**PROVIDED TEXT:**

Maintaining compliance with these obligations may require significant resources, ongoing enhancements to our privacy and cybersecurity programs, and changes to our business practices. Evolving regulations may limit our ability to collect and use data to enhance and personalize our customer experience, support marketing and advertising activities, or execute strategic initiatives. Failure to comply with applicable laws or regulations, or to respond appropriately to a data‑security incident, could result in severepenalties, sanctions, governmental investigations, consumer litigation, and reputational harm.
Problems with our information systems could disrupt our operations and negatively impact our financial results and materially adversely affect our business operations.

**WHAT YOU HAVE TO DO:**
Using the risk disclosure above, explain in one to three sentences how evolving regulations could hold back the company's customer experience and marketing.

**DATASET EXCERPTS:**
In 12.41 12.113 3.098
In 7.178 4.679 3.34
O 11.494 5.173 3.259
O 8.281 2.792 3.367
O 0.874 3.565 3.413
Ga 12.069 3.488 3.517
O 5.899 6.491 3.5
O 0.802 8.043 3.458
O 5.462 3.415 3.667
O 8.719 6.068 3.656
O 0.725 0.439 3.837
O 3.386 0.594 3.793
O 2.741 5.645 3.864
In 7.863 11.391 3.877
Zn 2.244 11.995 3.877
Zn 10.267 9.208 3.957
In 12.253 6.849 4.203
In 6.759 1.619 4.262
In 7.123 8.012 4.274
O 6.258 10.149 4.332
O 3.338 10.48 4.515
Zn 1.805 9.209 4.701
Ga 1.71 4.47 4.806
O 11.329 12.724 4.759
In 4.082 6.927 4.882
O 7.858 0.014 5.148
O 11.909 2.959 5.276
O 11.454 8.411 5.35
O 9.225 10.467 5.28
Zn 4.799 3.888 5.421
O 2.863 3.279 5.575
O 7.441 4.386 5.643
Zn 8.844 5.76 5.595
In 12.57 1.055 5.7
O 0.386 5.511 5.69
O 0.912 10.742 5.678
O 2.567 7.967 5.944
O 5.41 8.234 5.887
O 5.527 2.035 6.001
In 3.439 1.287 6.072
O 8.032 7.621 6.055
In 4.574 10.174 6.27
O 4.801 5.553 6.428
In 10.246 12.082 6.359
O 1.362 0.624 6.549
Zn 12.009 4.38 6.592
Zn 12.582 9.663 6.556
O 10.477 5.695 6.681
O 3.6 12.149 6.718
Zn 1.234 6.949 6.879
Ga 1.716 11.862 6.9
Zn 7.294 12.584 6.928
In 8.195 9.615 6.977
Zn 10.981 7.539 7.114
O 6.342 10.949 7.17
O 11.113 0.771 7.33
In 7.077 3.145 7.256
In 6.33 6.97 7.403
O 11.798 11.098 7.628
O 12.835 8.034 7.651
O 7.756 1.195 7.75
O 8.996 11.458 7.902
Zn 10.099 2.158 8.048
O 9.769 8.648 8.072
Zn 3.968 5.304 8.17
O 3.603 1.492 8.264
O 8.066 6.072 8.312
O 3.996 9.73 8.341
O 8.843 3.532 8.443
O 11.471 3.821 8.383
Ga 9.865 5.081 8.397
O 2.234 6.386 8.422
O 7.111 8.669 8.607
Zn 3.75 12.687 8.621
O 1.529 11.807 8.736
O 5.955 4.041 8.795
Zn 12.541 12.614 8.752
Zn 3.277 7.997 8.852
O 4.957 6.884 9.112
O 3.049 3.967 9.219
In 5.832 10.331 9.236
In 10.454 10.363 9.154
O 0.043 1.294 9.329
In 1.929 2.068 9.446
Ga 8.641 7.643 9.425
O 10.254 6.461 9.623
Zn 0.059 8.098 9.572
In 7.735 0.661 9.713
Zn 7.309 4.956 9.865
In 4.686 2.913 9.999
O 7.224 11.754 9.977
In 1.648 5.31 10.175
O 1.859 8.709 10.163
O 4.274 11.788 10.211
In 12.093 2.839 10.265
In 2.432 10.69 10.332
O 9.478 1.5 10.449
O 11.852 9.316 10.441
O 11.339 12.046 10.361
O 6.044 1.439 10.523
O 12.963 6.399 10.545
O 9.118 9.277 10.55
O 0.927 3.458 10.795
O 7.649 6.688 10.826
Zn 5.856 7.502 10.767
O 3.251 1.611 11.062
O 10.812 4.173 11.134
Ga 11.288 5.933 11.091
O 6.076 9.428 11.208
Ga 10.442 0.223 11.415
Zn 12.526 10.834 11.51
O 2.801 6.331 11.567
In 7.891 10.681 11.612
In 4.875 0.187 11.713
O 7.545 4.01 11.753
O 1.171 11.565 11.79
O 4.74 3.928 11.929
Zn 2.086 8.085 12.05
In 10.486 8.648 12.037
O 11.434 1.637 12.156
In 9.41 3.122 12.164
O 3.184 9.801 12.355
O 9.265 12.217 12.365
Ga 4.127 5.561 12.509
O 5.517 6.778 12.642
Zn 7.395 5.904 12.681
O 10.784 6.748 12.652
O 6.343 11.832 12.731
Zn 2.439 1.841 12.801
Ga 6.209 3.254 12.889
In 5.125 10.083 12.97

A periodic cell (Ga12In36O98Zn24, net moment 2 μB), relaxed in HSE06:
170
Lattice="13.0442 0 0 0 13.0442 0 0 0 13.0442" pbc="T T T"
O 11.718 9.953 0.091
O 3.34 0.047 0.175
O 5.904 1.481 0.23
O 8.888 9.643 0.19
O 12.785 4.608 0.447
O 8.868 1.701 0.599
O 0.891 4.856 0.623
In 2.234 11.307 0.55
O 1.216 8.009 0.735
Ga 12.133 1.385 0.816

**SOLUTION TO THE PROBLEM:**
Evolving regulations may limit the company's ability to collect and use data. The company uses that data to enhance and personalize its customer experience and to support its marketing and advertising activities.